From: Dave Chinner <david@fromorbit.com>
To: Linus Torvalds <torvalds@linux-foundation.org>
Cc: Peter Zijlstra <peterz@infradead.org>,
Oleg Nesterov <oleg@redhat.com>,
Linux Kernel <linux-kernel@vger.kernel.org>,
Ben Myers <bpm@sgi.com>, Alexander Viro <viro@zeniv.linux.org.uk>,
Dave Jones <davej@redhat.com>,
xfs@oss.sgi.com
Subject: Re: splice vs execve lockdep trace.
Date: Thu, 18 Jul 2013 13:17:59 +1000 [thread overview]
Message-ID: <20130718031759.GN11674@dastard> (raw)
In-Reply-To: <CA+55aFxdqzMY5VJoYaLmL=+=f2s1cbHHV-TjC3=taXpF-xov1w@mail.gmail.com>
On Wed, Jul 17, 2013 at 09:03:11AM -0700, Linus Torvalds wrote:
> On Tue, Jul 16, 2013 at 10:51 PM, Dave Chinner <david@fromorbit.com> wrote:
> >
> > But When i say "stale data" I mean that the data being returned
> > might not have originally belonged to the underlying file you are
> > reading.
>
> We're still talking at cross purposes then.
>
> How the hell do you handle mmap() and page faulting?
We cross our fingers and hope. Always have. Races are rare as
historically there have been only a handful of applications that do
the necessary operations to trigger them. However, with holepunch
now a generic fallocate() operation....
> Because if you return *that* kind of stale data, than you're horribly
> horribly buggy. And you cannot *possibly* blame
> generic_file_splice_read() on that.
------------------------
WHAT IS NEEDED:
Using the email on the splice vs execve lockdep trace, answer these questions.
(a) What is the full date and time, with offset, in the message's Date field?
(b) According to the reply, why are races rare?
(c) Which function does the quoted text say cannot possibly be blamed?
------------------------
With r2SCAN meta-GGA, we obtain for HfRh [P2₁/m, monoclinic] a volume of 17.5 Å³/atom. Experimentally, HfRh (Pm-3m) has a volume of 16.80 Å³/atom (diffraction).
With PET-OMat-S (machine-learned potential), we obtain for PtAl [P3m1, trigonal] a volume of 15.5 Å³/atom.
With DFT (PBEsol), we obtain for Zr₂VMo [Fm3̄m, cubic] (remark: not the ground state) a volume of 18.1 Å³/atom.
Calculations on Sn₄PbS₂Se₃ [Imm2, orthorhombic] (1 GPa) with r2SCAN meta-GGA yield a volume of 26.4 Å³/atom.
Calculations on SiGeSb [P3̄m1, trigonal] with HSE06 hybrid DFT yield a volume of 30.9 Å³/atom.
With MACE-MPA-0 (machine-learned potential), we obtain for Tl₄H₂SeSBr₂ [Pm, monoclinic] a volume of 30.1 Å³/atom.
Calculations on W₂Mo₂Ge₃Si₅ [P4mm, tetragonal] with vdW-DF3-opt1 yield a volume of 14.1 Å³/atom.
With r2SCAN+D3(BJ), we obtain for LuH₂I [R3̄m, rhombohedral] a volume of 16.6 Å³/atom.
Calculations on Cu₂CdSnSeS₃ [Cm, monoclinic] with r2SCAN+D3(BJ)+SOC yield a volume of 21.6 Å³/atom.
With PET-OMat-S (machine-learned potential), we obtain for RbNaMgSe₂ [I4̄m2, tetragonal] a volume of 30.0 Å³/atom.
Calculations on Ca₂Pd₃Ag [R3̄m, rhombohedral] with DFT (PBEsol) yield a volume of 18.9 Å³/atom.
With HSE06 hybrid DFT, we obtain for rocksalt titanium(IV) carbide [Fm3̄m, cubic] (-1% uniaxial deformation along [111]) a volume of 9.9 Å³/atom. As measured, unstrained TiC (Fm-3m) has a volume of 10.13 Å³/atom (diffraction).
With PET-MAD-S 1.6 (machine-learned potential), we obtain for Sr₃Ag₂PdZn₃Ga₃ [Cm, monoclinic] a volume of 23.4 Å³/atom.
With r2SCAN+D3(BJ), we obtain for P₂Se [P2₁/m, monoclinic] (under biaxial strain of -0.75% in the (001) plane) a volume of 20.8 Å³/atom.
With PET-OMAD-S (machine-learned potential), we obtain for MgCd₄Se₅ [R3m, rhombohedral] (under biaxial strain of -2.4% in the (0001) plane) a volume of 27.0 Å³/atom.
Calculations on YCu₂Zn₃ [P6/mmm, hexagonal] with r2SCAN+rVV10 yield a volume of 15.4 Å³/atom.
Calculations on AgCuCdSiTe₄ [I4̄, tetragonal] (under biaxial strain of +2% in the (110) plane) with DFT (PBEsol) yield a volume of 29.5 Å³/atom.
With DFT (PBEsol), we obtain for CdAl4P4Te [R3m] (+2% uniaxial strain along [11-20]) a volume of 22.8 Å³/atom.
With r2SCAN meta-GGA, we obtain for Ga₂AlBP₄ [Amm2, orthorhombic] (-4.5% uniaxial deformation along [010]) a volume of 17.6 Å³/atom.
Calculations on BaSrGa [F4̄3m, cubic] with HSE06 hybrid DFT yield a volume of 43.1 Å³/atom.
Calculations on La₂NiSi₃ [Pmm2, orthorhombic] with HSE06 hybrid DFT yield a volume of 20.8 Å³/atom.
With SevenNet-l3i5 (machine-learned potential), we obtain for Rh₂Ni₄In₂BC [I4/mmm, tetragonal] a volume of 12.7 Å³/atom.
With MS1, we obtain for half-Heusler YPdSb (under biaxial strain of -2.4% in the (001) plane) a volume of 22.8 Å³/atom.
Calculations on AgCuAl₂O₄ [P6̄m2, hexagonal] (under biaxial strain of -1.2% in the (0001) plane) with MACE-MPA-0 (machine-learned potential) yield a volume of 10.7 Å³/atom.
------------------------
RESULT:
(a) The Date field gives Thu, 18 Jul 2013 13:17:59 +1000.
(b) Races are rare because historically there have been only a handful of applications that do the necessary operations to trigger them.
(c) The function is generic_file_splice_read().